----- Passage shown -----

Sabtu, 05 Mei 2012

West Papua: Dog and Cuscus Cannot Share a Bed in PNG


West Papua: dog & cuscus cannot share a bed

BY LEONARD FONG ROKA*
THE WEST PAPUAN CONFLICT needs global attention. The conflict is the end product of colonisation by Dutch in West Papua.  Moreover, looking at the conflict, it is very difficult to come up with solutions because of the stranglehold of the Indonesian on West Papua.
The difficulty in solving this issue is that it needs full support from all countries, but given Indonesia’s bilateral relationships, bordering countries such as Australia and Papua New Guinea find it very difficult to intervene. Tensions will escalate if either Australia or Papua New Guinea try to intervene
There is much political chaos in West Papua, crimes against humanity and many people killed, tortured and raped by Indonesian forces in silent genocide. Also, transmigration from Bali, Sulawesi and Java leads to more people coming to West Papua and leads to natives being prisoners in their own land - one of the factors contributing to the conflict.
Another factor is the Indonesian government manipulating local landowners, people who are, in the words of one observer, “becoming marginalized in their own land, due to exploitation, repression, exploitation and genocide” (Ondawame, 2000:21).
West Papuans face a crisis. It is a crisis of a man seeking to preserve his life on the edge of extreme danger; while striving to restore his identity, his power and his status. In the region, it is a similar crisis that the New Caledonians and Bougainvilleans are going through.
The first stage into solving this conflict to halt the Transmigration Program and return the aliens to their origins. This great human rights abuse is ignored by the world.
Then cut off the Bahasa Indonesia language in Papua, which represents a cultural suppression of a people.
Furthermore, the most important initiative of all is to re-visit the 1962 New York Agreement. In this agreement the rights of the Papuans were set out correctly and initially respected. But the Dutch colonisers and Indonesians neglected and abused them.
Democracy was defamed and the people subjugated and their rights obliterated into the smoke screen of rapacious greed.
In summary, nationhood is the only way out for West Papuans for as, a Kieta peoples’ proverb goes, ‘A dog and a cuscus cannot share a bed’.

-----

▶ Your task
Decide whether each statement below agrees with the article above on the West Papuan conflict. Answer yes or no for each, and quote the words of the article that settle it.
1. The article says that Australia and Papua New Guinea can easily intervene.
2. The article ranks a return to the 1962 New York Agreement above every other initiative.
3. The article names Bali, Sulawesi and Sumatra as the places from which transmigration comes.

----- Exercise data -----

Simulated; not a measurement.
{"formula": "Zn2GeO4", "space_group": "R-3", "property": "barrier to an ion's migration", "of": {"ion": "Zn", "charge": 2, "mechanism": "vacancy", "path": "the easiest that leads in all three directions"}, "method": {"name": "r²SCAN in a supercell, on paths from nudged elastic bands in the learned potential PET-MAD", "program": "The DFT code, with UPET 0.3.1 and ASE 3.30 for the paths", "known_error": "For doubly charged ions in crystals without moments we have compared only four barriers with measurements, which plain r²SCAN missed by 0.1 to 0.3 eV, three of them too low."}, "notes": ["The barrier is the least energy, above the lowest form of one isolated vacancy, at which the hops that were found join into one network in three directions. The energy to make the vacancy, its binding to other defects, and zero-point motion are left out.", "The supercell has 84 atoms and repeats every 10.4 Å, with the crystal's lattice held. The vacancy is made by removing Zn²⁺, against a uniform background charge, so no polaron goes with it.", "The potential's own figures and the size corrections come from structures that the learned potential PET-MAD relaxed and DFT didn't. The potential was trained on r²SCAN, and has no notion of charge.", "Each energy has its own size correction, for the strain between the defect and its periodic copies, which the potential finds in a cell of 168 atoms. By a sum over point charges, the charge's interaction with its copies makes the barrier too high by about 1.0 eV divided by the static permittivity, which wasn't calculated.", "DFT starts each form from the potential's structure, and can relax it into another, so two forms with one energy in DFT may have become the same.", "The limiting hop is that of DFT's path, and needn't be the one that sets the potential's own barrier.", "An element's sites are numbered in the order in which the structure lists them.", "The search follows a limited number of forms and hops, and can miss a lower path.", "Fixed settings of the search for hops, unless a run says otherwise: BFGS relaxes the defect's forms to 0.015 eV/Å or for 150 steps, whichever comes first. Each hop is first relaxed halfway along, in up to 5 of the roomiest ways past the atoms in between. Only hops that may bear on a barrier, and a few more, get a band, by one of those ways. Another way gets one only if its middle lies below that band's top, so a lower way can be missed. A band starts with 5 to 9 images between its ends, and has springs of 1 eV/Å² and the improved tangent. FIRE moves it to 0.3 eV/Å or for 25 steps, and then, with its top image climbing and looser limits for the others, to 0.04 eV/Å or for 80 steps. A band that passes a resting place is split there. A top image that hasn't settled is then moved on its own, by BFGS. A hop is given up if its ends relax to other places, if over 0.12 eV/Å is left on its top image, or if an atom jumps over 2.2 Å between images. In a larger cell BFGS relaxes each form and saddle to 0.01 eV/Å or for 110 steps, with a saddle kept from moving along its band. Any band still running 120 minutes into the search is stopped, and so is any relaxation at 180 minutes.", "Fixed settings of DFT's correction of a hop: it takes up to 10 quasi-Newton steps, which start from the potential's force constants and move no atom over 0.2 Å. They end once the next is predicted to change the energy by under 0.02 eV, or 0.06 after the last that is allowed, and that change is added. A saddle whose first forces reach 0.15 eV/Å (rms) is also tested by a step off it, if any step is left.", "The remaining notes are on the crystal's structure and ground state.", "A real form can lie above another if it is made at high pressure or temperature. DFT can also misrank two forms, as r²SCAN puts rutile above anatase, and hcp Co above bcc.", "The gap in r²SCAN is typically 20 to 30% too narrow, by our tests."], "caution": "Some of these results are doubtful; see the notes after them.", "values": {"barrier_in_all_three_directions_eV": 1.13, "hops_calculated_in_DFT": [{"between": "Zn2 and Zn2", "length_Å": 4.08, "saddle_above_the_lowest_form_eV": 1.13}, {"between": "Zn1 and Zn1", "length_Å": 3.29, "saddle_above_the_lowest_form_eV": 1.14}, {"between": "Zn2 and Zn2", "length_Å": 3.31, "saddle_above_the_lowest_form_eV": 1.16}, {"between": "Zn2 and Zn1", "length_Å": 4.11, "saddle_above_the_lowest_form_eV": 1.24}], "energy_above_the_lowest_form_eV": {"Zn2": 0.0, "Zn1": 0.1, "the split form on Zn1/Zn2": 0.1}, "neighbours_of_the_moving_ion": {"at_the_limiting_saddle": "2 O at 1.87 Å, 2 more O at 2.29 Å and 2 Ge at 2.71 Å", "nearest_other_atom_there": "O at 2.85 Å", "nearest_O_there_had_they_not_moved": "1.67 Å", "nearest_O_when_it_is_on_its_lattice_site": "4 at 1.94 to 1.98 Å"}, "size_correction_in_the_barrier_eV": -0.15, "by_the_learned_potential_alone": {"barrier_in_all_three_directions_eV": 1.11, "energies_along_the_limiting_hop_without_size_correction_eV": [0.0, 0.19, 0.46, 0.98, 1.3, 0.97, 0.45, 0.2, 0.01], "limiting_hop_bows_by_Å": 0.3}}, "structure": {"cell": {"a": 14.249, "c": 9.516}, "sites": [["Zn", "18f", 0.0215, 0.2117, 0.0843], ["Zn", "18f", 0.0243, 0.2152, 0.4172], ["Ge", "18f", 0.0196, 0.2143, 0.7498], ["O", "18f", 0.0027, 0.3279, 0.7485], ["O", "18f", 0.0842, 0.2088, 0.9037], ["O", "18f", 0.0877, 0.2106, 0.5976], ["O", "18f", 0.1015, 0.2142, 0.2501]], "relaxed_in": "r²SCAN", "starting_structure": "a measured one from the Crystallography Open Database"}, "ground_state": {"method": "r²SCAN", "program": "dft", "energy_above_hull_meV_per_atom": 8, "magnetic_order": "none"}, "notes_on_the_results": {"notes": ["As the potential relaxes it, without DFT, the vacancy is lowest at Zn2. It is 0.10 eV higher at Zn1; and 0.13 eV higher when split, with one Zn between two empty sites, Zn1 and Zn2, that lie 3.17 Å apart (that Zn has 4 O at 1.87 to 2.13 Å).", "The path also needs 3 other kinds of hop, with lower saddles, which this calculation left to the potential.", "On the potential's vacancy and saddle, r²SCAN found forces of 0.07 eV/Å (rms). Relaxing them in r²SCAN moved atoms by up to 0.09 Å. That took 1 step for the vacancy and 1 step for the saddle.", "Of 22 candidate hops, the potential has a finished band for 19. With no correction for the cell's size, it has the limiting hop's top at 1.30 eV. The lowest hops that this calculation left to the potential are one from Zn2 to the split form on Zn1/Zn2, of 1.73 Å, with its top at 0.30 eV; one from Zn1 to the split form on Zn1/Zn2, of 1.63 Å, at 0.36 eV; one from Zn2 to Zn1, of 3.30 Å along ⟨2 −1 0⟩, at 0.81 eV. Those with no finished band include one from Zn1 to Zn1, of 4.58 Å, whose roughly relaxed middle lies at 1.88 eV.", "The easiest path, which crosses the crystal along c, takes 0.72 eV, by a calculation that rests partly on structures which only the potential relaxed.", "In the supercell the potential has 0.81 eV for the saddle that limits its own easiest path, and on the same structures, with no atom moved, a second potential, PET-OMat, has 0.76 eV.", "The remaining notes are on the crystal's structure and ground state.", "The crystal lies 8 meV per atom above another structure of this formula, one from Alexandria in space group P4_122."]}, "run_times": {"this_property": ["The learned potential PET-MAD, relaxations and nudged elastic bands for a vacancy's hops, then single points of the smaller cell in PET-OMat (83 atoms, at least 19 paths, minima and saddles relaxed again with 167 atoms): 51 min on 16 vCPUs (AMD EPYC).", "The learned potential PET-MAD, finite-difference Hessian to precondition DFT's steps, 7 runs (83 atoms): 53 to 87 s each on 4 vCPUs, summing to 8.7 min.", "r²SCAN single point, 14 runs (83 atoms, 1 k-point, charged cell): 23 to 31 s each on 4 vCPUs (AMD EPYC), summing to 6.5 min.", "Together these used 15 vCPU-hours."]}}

-----
----- Exercise data -----

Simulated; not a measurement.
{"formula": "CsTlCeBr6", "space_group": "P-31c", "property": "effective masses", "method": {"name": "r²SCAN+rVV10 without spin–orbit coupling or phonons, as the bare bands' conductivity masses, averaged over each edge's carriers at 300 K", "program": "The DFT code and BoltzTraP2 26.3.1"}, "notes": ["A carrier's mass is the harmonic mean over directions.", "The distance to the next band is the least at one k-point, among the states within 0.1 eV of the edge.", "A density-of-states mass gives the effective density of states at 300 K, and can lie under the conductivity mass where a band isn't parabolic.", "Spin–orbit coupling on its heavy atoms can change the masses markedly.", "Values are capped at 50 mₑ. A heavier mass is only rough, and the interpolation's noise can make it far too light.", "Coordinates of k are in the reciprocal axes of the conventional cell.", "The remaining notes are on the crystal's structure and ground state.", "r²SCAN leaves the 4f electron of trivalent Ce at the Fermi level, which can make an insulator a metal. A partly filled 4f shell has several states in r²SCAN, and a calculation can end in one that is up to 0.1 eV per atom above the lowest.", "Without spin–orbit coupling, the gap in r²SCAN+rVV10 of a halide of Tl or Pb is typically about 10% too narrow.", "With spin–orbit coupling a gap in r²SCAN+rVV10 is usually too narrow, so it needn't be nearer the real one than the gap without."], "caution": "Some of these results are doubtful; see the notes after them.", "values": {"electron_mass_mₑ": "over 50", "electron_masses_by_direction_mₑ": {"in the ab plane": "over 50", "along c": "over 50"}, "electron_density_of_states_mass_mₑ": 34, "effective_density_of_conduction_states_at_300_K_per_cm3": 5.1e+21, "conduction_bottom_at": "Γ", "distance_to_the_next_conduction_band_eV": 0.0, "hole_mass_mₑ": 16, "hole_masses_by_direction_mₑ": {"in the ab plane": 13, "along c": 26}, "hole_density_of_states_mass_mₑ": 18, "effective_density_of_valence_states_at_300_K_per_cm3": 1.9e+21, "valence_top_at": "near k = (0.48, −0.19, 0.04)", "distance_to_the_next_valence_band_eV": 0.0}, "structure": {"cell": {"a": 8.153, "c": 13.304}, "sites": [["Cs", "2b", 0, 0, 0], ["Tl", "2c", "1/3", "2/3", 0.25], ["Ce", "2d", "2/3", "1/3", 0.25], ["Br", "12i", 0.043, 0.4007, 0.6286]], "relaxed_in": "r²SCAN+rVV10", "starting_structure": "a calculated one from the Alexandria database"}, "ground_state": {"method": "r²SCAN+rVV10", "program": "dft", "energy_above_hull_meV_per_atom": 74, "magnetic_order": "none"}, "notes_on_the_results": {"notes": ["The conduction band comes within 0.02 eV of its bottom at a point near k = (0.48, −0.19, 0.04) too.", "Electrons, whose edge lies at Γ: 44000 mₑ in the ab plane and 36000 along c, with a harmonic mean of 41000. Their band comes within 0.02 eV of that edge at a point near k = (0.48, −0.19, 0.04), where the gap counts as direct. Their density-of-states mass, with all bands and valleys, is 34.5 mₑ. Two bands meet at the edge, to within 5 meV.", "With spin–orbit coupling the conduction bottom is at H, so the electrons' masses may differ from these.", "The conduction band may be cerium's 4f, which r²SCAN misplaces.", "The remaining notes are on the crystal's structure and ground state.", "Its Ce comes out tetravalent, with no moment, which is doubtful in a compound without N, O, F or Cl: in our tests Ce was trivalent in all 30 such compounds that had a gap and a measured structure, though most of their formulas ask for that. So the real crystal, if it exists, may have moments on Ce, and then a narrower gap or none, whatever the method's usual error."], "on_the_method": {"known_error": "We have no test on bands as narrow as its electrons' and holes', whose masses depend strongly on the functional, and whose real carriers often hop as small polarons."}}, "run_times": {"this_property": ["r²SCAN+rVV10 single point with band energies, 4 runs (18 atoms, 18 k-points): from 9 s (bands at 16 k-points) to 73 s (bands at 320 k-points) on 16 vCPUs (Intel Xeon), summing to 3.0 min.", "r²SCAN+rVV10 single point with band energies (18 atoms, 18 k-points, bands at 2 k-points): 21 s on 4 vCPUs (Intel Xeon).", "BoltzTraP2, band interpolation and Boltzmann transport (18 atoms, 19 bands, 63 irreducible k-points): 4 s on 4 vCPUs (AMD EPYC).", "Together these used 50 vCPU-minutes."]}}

-----

▶ Solution for this exercise
1. No: "bordering countries such as Australia and Papua New Guinea find it very difficult to intervene"
2. Yes: "the most important initiative of all is to re-visit the 1962 New York Agreement"
3. No: "transmigration from Bali, Sulawesi and Java"